I always think that there's something just a little bit magic about the way that music comes to be woven through one's life. I'm not sure exactly how to describe it, for I'm not sure exactly what it is, but it's something to do with the way that music can come to feel so naturally and familiarly part of day-to-day existence, both internally and externally, and something to do with the sense of 'at home-ness' that comes from listening to music which has been transmuted in that way - a sense of rightness, profound in its intangibility. It's a feeling that can be either contemporaneous or retrospective (or, where the nature of the weave shifts over time, both), and often finds its inception in simple repeat playing of an album/song (the repeated playing acting as cause rather than effect, at least initially).
I bring this up in an attempt to make sense of how I feel about Humming By The Flowered Vine, an album about which I do feel this way just now and the main thing that I've listened to over the last couple of days. It wouldn't quite be accurate to say that it's slipped under my guard, for I fully expected it to be a treat, but I still feel as if something like that has happened, probably because the album's pleasures are so delicate and subtle. As a whole, it's somehow slighter than the music of, say, Lucinda or Gillian (always my points of reference for contemporary female countryish singer-songwriter types), and it's that which caused me to be surprised when I realised that I'd internalised it notwithstanding.
As I said, I did expect the album to be a treat, mostly on the strength of unutterably sweet lead single and album opener "14th Street" (available from her website along with plenty of other good stuff), which I've had on high rotation in recent months. I'd also heard Cantrell's take on an unrecorded Lucinda song, "Letters", which I'd heard on the radio, and a pair of Cantrell-composed ballads, "Khaki & Corduroy" and "Bees", which came to me through some music blog or other, but the thing is that only "14th Street" had really captured my attention, "Letters" having been a once-off hearing and the other two coming across as 'nice but not essential' - which is what made me think that, apart from the unassuming nature of the music, that sense of music-weaving has also been at play in my liking of the album.

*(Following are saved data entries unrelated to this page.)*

First-principles data

compound & system & functional & remark & result \\
\hline
GaAs (F-43m) with Zn on 6.25% of the Ga sites (1.4×10²¹ cm⁻³) & periodic array of neutral dopants, at the undoped r2SCAN lattice, no spin-orbit coupling & LAK on r2SCAN geometries & not checked against measurements & rms hole–defect scattering matrix element of the dopant multiplied by supercell volume Ω, for q = 0.78 Å⁻¹ at 0.29 eV from the valence band maximum 65 eV Å³ \\
GaAs (F-43m) with Mg on 3.12% of the Ga sites (6.9×10²⁰ cm⁻³) & periodic array of neutral dopants, at the undoped r2SCAN lattice, no spin-orbit coupling & HSE06 on r2SCAN geometries & not checked against measurements & rms hole–defect scattering matrix element of the dopant multiplied by supercell volume Ω, for q = 0.55 Å⁻¹ at 0.27 eV from the valence band maximum 40 eV Å³ \\
Ta-doped 2H-WSe2 (P63/mmc, 12.5% of W sites substituted, 2.0×10²¹ cm⁻³) & bulk layered compound, periodic impurities in the neutral charge state, lattice vectors from r2SCAN+rVV10 before doping, SOC off & r2SCAN on r2SCAN+rVV10 geometries & not checked against measurements & rms hole–defect scattering matrix element of the dopant multiplied by supercell volume Ω, for q = 1.10 Å⁻¹ at 0.59 eV from the valence band maximum 36 eV Å³ \\
substitutional Si_(1−x)In_x (Fd-3m, x = 3.12%, [In] = 1.5×10²¹ cm⁻³) & neutral dopants in a periodic supercell, undoped r2SCAN lattice parameters, without SOC & TASK on r2SCAN geometries & not checked against measurements & rms hole–defect scattering matrix element of the dopant multiplied by supercell volume Ω, for q = 0.82 Å⁻¹ at 0.32 eV from the valence band maximum 160 eV Å³ \\
B-doped diamond (Fd-3m) with [B] = 2.8×10²¹ cm⁻³ (1.56 at.% on C sites) & neutral dopants in a periodic supercell, undoped r2SCAN lattice parameters, without SOC & LAK on r2SCAN geometries & not checked against measurements & rms hole–defect scattering matrix element of the dopant multiplied by supercell volume Ω, for q = 0.88 Å⁻¹ at 0.72 eV from the valence band maximum 3 eV Å³ \\
InP:Be (F-43m, N_Be = 7.3×10²⁰ cm⁻³, 3.7% of In sites) & periodic doping, neutral charge state, lattice vectors held at pristine r2SCAN+rVV10 values, SOC off & r2SCAN & not checked against measurements & rms hole–defect scattering matrix element of the dopant multiplied by supercell volume Ω, for q = 0.62 Å⁻¹ at 0.28 eV from the valence band maximum 4 eV Å³ \\
substitutional Si_(1−x)Ga_x (Fd-3m, x = 3.12%, [Ga] = 1.5×10²¹ cm⁻³) & neutral dopants in a periodic supercell, undoped r2SCAN lattice parameters, without SOC & LAK on r2SCAN geometries & not checked against measurements & rms hole–defect scattering matrix element of the dopant multiplied by supercell volume Ω, for q = 0.82 Å⁻¹ at 0.32 eV from the valence band maximum 100 eV Å³ \\
SiGe:B (F-43m, N_B = 7.3×10²⁰ cm⁻³, 3.12% of Ge sites) & non-SOC calculation, ordered alloy host at its undoped r2SCAN lattice constants, periodic neutral impurity array & HSE06 on r2SCAN geometries & not checked against measurements & rms hole–defect scattering matrix element of the dopant multiplied by supercell volume Ω, for q = 0.57 Å⁻¹ at 0.34 eV from the valence band maximum 44 eV Å³ \\
SiGe (F-43m) with In on 3.12% of the Ge sites (7.3×10²⁰ cm⁻³) & ordered alloy, periodic array of neutral dopants, at the undoped r2SCAN lattice, no spin-orbit coupling & LAK on r2SCAN geometries & not checked against measurements & rms hole–defect scattering matrix element of the dopant multiplied by supercell volume Ω, for q = 0.57 Å⁻¹ at 0.34 eV from the valence band maximum 120 eV Å³ \\
InP (F-43m) with C on 3.7% of the P sites (7.3×10²⁰ cm⁻³) & periodic array of neutral dopants, at the undoped r2SCAN+rVV10 lattice, no spin-orbit coupling & TASK on r2SCAN geometries & not checked against measurements & rms hole–defect scattering matrix element of the dopant multiplied by supercell volume Ω, for q = 0.62 Å⁻¹ at 0.28 eV from the valence band maximum 7 eV Å³ \\
GaN (space group P63mc) with 2.08% Be occupancy of the Ga sites (9.2×10²⁰ Be atoms per cm³) & neutral dopants in a periodic supercell, undoped r2SCAN lattice parameters, without SOC & HSE06 on r2SCAN geometries & not checked against measurements & rms hole–defect scattering matrix element of the dopant multiplied by supercell volume Ω, for q = 0.61 Å⁻¹ at 0.17 eV from the valence band maximum 30 eV Å³ \\
Ge (Fd-3m) with Al on 0.463% of the Ge sites (2.0×10²⁰ cm⁻³) & periodic array of neutral dopants, at the undoped r2SCAN lattice, no spin-orbit coupling, conduction band edge taken at L & r2SCAN & not checked against measurements & rms hole–defect scattering matrix element of the dopant multiplied by supercell volume Ω, for q = 0.37 Å⁻¹ at 0.16 eV from the valence band maximum 61 eV Å³ \\
heavily boron-doped SiGe (F-43m, 1.5×10²¹ dopant atoms/cm³ on 6.25% of the germanium sites) & non-SOC calculation, ordered alloy host at its undoped r2SCAN lattice constants, periodic neutral impurity array & r2SCAN & not checked against measurements & rms hole–defect scattering matrix element of the dopant multiplied by supercell volume Ω, for q = 0.80 Å⁻¹ at 0.36 eV from the valence band maximum 27 eV Å³ \\
2H-MoSe2 (P63/mmc) with Nb on 2% of the Mo sites (3.2×10²⁰ cm⁻³) & bulk layered crystal, periodic array of neutral dopants, at the undoped r2SCAN+rVV10 lattice, no spin-orbit coupling & r2SCAN on r2SCAN+rVV10 geometries & not checked against measurements & rms hole–defect scattering matrix element of the dopant multiplied by supercell volume Ω, for q = 0.44 Å⁻¹ at 0.25 eV from the valence band maximum 110 eV Å³ \\
SiGe:Al (F-43m, N_Al = 2.2×10²⁰ cm⁻³, 0.926% of Ge sites) & non-SOC calculation, ordered alloy host at its undoped r2SCAN lattice constants, periodic neutral impurity array & r2SCAN & not checked against measurements & rms hole–defect scattering matrix element of the dopant multiplied by supercell volume Ω, for q = 0.38 Å⁻¹ at 0.14 eV from the valence band maximum 84 eV Å³ \\
heavily beryllium-doped InAs (F-43m, 1.1×10²¹ dopant atoms/cm³ on 6.25% of the indium sites) & periodic doping, neutral charge state, lattice vectors held at pristine r2SCAN+rVV10 values, SOC off & TASK on r2SCAN geometries & not checked against measurements & rms hole–defect scattering matrix element of the dopant multiplied by supercell volume Ω, for q = 0.73 Å⁻¹ at 0.26 eV from the valence band maximum 6 eV Å³ \\
crystalline germanium (Fd-3m) with 3.4×10²⁰ cm⁻³ of aluminum impurities occupying 0.781% of the lattice sites & periodic dopants in charge state q = 0, undoped lattice parameters from r2SCAN, w/o SOC, CB edge taken as Ec(L) & TASK on r2SCAN geometries & not checked against measurements & rms hole–defect scattering matrix element of the dopant multiplied by supercell volume Ω, for q = 0.48 Å⁻¹ at 0.28 eV from the valence band maximum 42 eV Å³ \\
SiGe:In (F-43m, N_In = 2.2×10²⁰ cm⁻³, 0.926% of Ge sites) & non-SOC calculation, ordered alloy host at its undoped r2SCAN lattice constants, periodic neutral impurity array & r2SCAN & not checked against measurements & rms hole–defect scattering matrix element of the dopant multiplied by supercell volume Ω, for q = 0.38 Å⁻¹ at 0.14 eV from the valence band maximum 150 eV Å³ \\
heavily indium-doped SiGe (F-43m, 1.5×10²¹ dopant atoms/cm³ on 6.25% of the silicon sites) & non-SOC calculation, ordered alloy host at its undoped r2SCAN lattice constants, periodic neutral impurity array & TASK on r2SCAN geometries & not checked against measurements & rms hole–defect scattering matrix element of the dopant multiplied by supercell volume Ω, for q = 0.80 Å⁻¹ at 0.36 eV from the valence band maximum 150 eV Å³ \\
SiGe:Al (F-43m, N_Al = 3.7×10²⁰ cm⁻³, 1.56% of Si sites) & non-SOC calculation, ordered alloy host at its undoped r2SCAN lattice constants, periodic neutral impurity array & TASK on r2SCAN geometries & not checked against measurements & rms hole–defect scattering matrix element of the dopant multiplied by supercell volume Ω, for q = 0.49 Å⁻¹ at 0.26 eV from the valence band maximum 47 eV Å³ \\
Si3Ge (P-4m2) doped with boron to 3.8×10²⁰ cm⁻³ (3.12% of the germanium sites) & non-SOC calculation, ordered alloy host at its undoped r2SCAN lattice constants, periodic neutral impurity array & LAK on r2SCAN geometries & not checked against measurements & rms hole–defect scattering matrix element of the dopant multiplied by supercell volume Ω, for q = 0.49 Å⁻¹ at 0.25 eV from the valence band maximum 16 eV Å³ \\
InAs (F-43m) with Zn on 1.56% of the In sites (2.8×10²⁰ cm⁻³) & periodic array of neutral dopants, at the undoped r2SCAN+rVV10 lattice, no spin-orbit coupling & r2SCAN & not checked against measurements & rms hole–defect scattering matrix element of the dopant multiplied by supercell volume Ω, for q = 0.45 Å⁻¹ at 0.17 eV from the valence band maximum 36 eV Å³ \\
crystalline germanium (Fd-3m) with 2.0×10²⁰ cm⁻³ of gallium impurities occupying 0.463% of the lattice sites & periodic dopants in charge state q = 0, undoped lattice parameters from r2SCAN, w/o SOC, CB edge taken as Ec(L) & LAK on r2SCAN geometries & not checked against measurements & rms hole–defect scattering matrix element of the dopant multiplied by supercell volume Ω, for q = 0.37 Å⁻¹ at 0.16 eV from the valence band maximum 75 eV Å³ \\
2H-WS2 (P63/mmc) with Nb on 3.12% of the W sites (5.7×10²⁰ cm⁻³) & bulk layered crystal, periodic array of neutral dopants, at the undoped r2SCAN+rVV10 lattice, no spin-orbit coupling & LAK on r2SCAN+rVV10 geometries & not checked against measurements & rms hole–defect scattering matrix element of the dopant multiplied by supercell volume Ω, for q = 0.57 Å⁻¹ at 0.52 eV from the valence band maximum 87 eV Å³ \\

As it looks now, then, all ten songs are lovely in their own right, but I particularly like "Khaki & Corduroy" and "Bees", both sparse, plaintive odes, the gradual burn of "Letters" (unusual in that it's partly propelled by electric guitar), summery closer "Old Downtown", and, of course, "14th Street", which is still gorgeous - lilting, melodic and yearnful (so, in the end, mostly those that I'd heard before - though of course I've just named half of the record!). I'm not sure what it is that I particularly like about Cantrell - her singing voice and style of singing are very winsome, but I think that almost as much of the appeal resides in the insightful, uncluttered arrangements of the songs and the high level of understated musicianship throughout. Very lovely.